Imagine the Multiverse in Layers, Zoom all the way out and the Universe is simply a marble in a Higher Dimensional Beings Jar, a toy if you will then the universe where that being resides in can also have the same scenario and so on and so forth the Rick & Morty episode "The Ricks must be Crazy" explains it well
 
Hobonger said:
im just wondering about where the main source of the concept that a higher dimensional being is infinitely stronger than a lower dimensional being comes from.
Imagine a zero-dimensional point possessing no magnitudes. No length, width, height, time, etc.

Now imagine a one-dimensional line segment possessing length. Regardless of magnitude, that line is infinitely greater than the point, because you could arrange similar points endlessly and they could never equal the line segment, as they have no length.

Now, imagine a two-dimensional square possessing length and width. Regardless of magnitude, that square is infinitely greater than the line segment, because you could arrange similar line segments endlessly and they could never equal the square, as they have no width.

Now, imagine a three-dimensional cube possessing length, width, and height. Regardless of magnitude, that cube is infinitely greater than the square, because you could arrange similar squares endlessly and they could never equal the cube, as they have no height.

Now, imagine a four-dimensional hypercube possessing length, width, height, and time. Regardless of magnitude, that hybercube is infinitely greater than the cube, because you could arrange similar cubes endlessly and they could never equal the hypercube, as they have no time (as in, they don't exist across a span of time in the same way it exists across length/width/height).

You are a three-dimensional being possessing finite length, width, and height. A four-dimentional version of you (we'll call it "4you") would exist across a finite span of time similarly to how it exists in the first three dimensions. Now, imagine trying to kill this version of yourself. Even if you "killed" the physical body of 4you at some point, you would only have "killed" the 4you existing in a single instant of its full span of time. "Killing" that single 4ou would be meaningless, because the exact same 4you would also be an instant in the past, an instant in the future, and in inifitely more instants across the span of "4you's time," existing simultaneously alongside the one you "killed." Calling that a "drop of water in an ocean" isn't even appropriate. It's literally infinitesimally insignificant to 4you. You would need to kill all instances of 4you existing in the past, present, and future of "4you's time" simultaneously. Which is impossible for you to do as a three-dimensional being who is a victim to time's passage—you would have to transcend to a fourth-dimensional being to accomplish that feat. Ergo, 4you would literally be an entire dimensional magnitude greater than you at your greatest potential, and thus nothing you could throw at 4you could even make it so much as flinch.

Does that make sense?
 
Hop Hoppington-Hoppenhiemer said:
@Prom
w0t
Sorry in advance for the double post.

I think what Prom means (and this is true anyways) is that the digital code for Minecraft, which is the actual true nature of Minecraft, has no third dimension.

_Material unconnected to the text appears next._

Simulation summary

HSE06 predicts that the neutral Al vacancy (V_Al) in AlCaCuZn [No. 160] (32-atom simulation cell, with respect to the elemental phases) (remark: doubtful: it includes the strain energy of another functional's geometry) has a formation energy E_f of 1.64 eV. r2SCAN gives Ca substituting for Sr (Ca_Sr) in NNi2Si2Sr [No. 139] (1-in-5 replacement) a substitution energy E_sub of -0.07 eV. optB86b-vdW gives Ni substituting for Co (Ni_Co) in Al4CoRu3 [No. 123] (1-in-4 replacement) (remark: doubtful: it includes the strain energy of another functional's geometry) a substitution energy E_sub of -0.24 eV. PBEsol gives the (10-11) surface of Nb2V3Mo2 [R-3m] (7.5 Å film) a N(E) within ~0.2 eV of EF of 1.096 states/eV per atom. r2SCAN predicts that Mo3N4Ta4W [No. 107] has a cell volume per atom of 12.4 A^3/atom. PBEsol predicts that BrCsIRb [No. 123] has a compression modulus of 11 GPa. MACE-MPA-0 (machine-learned potential) predicts that the neutral Ti vacancy (V_Ti) (next to 4 Cu, 4 Ti and 4 Zn) in CuTi3Zn2 [No. 123] (24-atom simulation cell, with respect to the elemental phases) has a formation energy E_f of 1.95 eV. r2SCAN gives RuZr4 [No. 87] a heat of formation of -0.28 eV per atom. r2SCAN+SOC gives the neutral Sn vacancy (V_Sn) in Hf3N2Sn [No. 194] (36-atom simulation cell, with respect to the elemental phases) (remark: doubtful: it includes the strain energy of another functional's geometry) a formation energy E_f of 1.90 eV. HSE06 predicts that a (110)-oriented surface of Br6CrCs2K [No. 225] (film 7.9 angstroms in thickness) has a mean nearest-neighbour distance of 2.809 Å, a slab thickness between the outermost nuclei of 6.976 Å and a closest atom–atom distance of 2.465 Å. PBEsol predicts that a (010)-oriented surface of Cd4HgTe5 [No. 8] (film 6.9 angstroms in thickness) has an EA of 3.84 eV. PBEsol predicts that AsClCu2 [No. 156] has a N(E) within ~0.2 eV of EF of 0.386 states/eV per atom and a ⟨vF⟩ of 4.838 10⁵ m/s. HISS gives a (001)-oriented surface of MgS2Zn [No. 62] (film 13.7 angstroms in thickness) a computed E_gap of 3.83 eV. rVV10 predicts that Bi3Se4 [No. 166] has a N(E) within ~0.4 eV of EF of 0.420 states/eV per atom. HSE06 gives Bi substituting for Po in FrLiZnPo2 [I-4m2] (1 in 10) a computed largest gap near EF of 0.774 eV, a computed HOMO-LUMO energy gap ΔEHL of 0.774 eV, a total spin magnetic moment of the cell of 1 Bohr magnetons and a largest local spin magnetic moment μ_spin of 0.323 Bohr magnetons. r2SCAN predicts that the neutral Ga vacancy (V_Ga) (next to 1 As and 3 Sb) in AlAs2Ga4Sb3 [No. 8] (30-atom simulation cell, with respect to the elemental phases) has a formation energy E_f of 2.70 eV. MS1 gives a (10-11)-oriented surface of O3PtSr [No. 148] (film 9.2 angstroms in thickness) an E_vac − E_VBM of 4.93 eV. rigid-ion Morse (force field) gives a (10-10)-oriented surface of BaCoO2 [No. 152] (film 11.5 angstroms in thickness) a γ_surf of 1.08 J m-2. HSE06 predicts that a neutral Ar interstitial in Cs2SrCdAs2 [P-4m2] (48-atom cell) has a computed largest gap near EF of 1.286 eV and a computed HOMO-LUMO energy gap ΔEHL of 1.286 eV. PBEsol gives a (110)-oriented surface of Au2BaCa [No. 123] (film 8.0 angstroms in thickness) a γ_surf of 0.59 J m-2. r2SCAN+rVV10 predicts that the (11-20) surface of In3AlO6 [P-6m2] (3.4 Å film) has an E_vac − E_VBM of 6.82 eV. mBEEF gives Ge substituting for Ga (Ge_Ga) in chalcopyrite CuGaS2 (1-in-8 replacement) (remark: doubtful) a total spin magnetic moment of the cell of 0.110 Bohr magnetons and a largest local spin magnetic moment μ_spin of 0.019 Bohr magnetons. LDA predicts that the (001) surface of ZnSb2 [P43212] (10.5 Å film) has a computed E_gap of 0.78 eV. r2SCAN predicts that C4CaY [No. 129] has a cell volume per atom of 14.7 A^3/atom. r2SCAN predicts that BaSrCu6O8 [Immm] has a heat of formation of -1.32 eV per atom. MACE-MPA-0 (machine-learned potential) predicts that AlCu3Ti [No. 160] (remark: doubtful: the cell and its end members may not have kept one structure) has an E_mix (ref. TiCu4 and TiAl4, both I4/m) of -28.37 meV atom⁻¹. PBEsol gives B4P2AsSb [R3m] (remark: doubtful: the gap is so narrow that the bands may be inverted) an electron effective mass m* of 0.32 m_0. BLYP predicts that a (110)-oriented surface of Au2CuSc3 [No. 123] (film 7.0 angstroms in thickness) has a computed E_gap of 0.00 eV. PBEsol gives Sc substituting for Hf (Sc_Hf) in C3HfTi5 [No. 12] (1-in-4 replacement) a substitution energy E_sub of 0.49 eV. TM gives CsI4 [No. 14] a computed minimum direct band gap of 1.917 eV. r2SCAN+rVV10 gives Zn substituting for Fe in HfCrFeAl [F-43m] (1 in 8) (remark: doubtful: the moment doesn't fit the electron count, so bands are partly filled on this k-mesh) a total spin magnetic moment of the cell of 25.34 Bohr magnetons and a largest local spin magnetic moment μ_spin of 3.369 Bohr magnetons. r2SCAN predicts that the neutral Sr vacancy (V_Sr) in Ga2PdSrZn [No. 119] (periodic cell with 25 atoms) has a N(E) within ~0.4 eV of EF of 0.424 states/eV per atom.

Besides, the Minecraft you see when you play the game isn't actually three-dimensional, but rather a two-dimensional representatio of three-dimensional space. After all, what you're seeing is nothing more than pixels, colored dots on your monitor. It has no physicality beyond that. Even though the game tracks positions in three dimensions within the simulation, it is not really tracking actual positions in a three-dimensional space. It's all an illusion of three-dimensional space in a two-dimensional space, like how a three-dimensional model of a hypercube isn't four-dimensional.
 
Jaften is correct.

Our system is basically based on geometrical size. Even if you stack a countably infinite number of 2-dimensional objects on top of each other, they would still not have any 3-dimensional volume.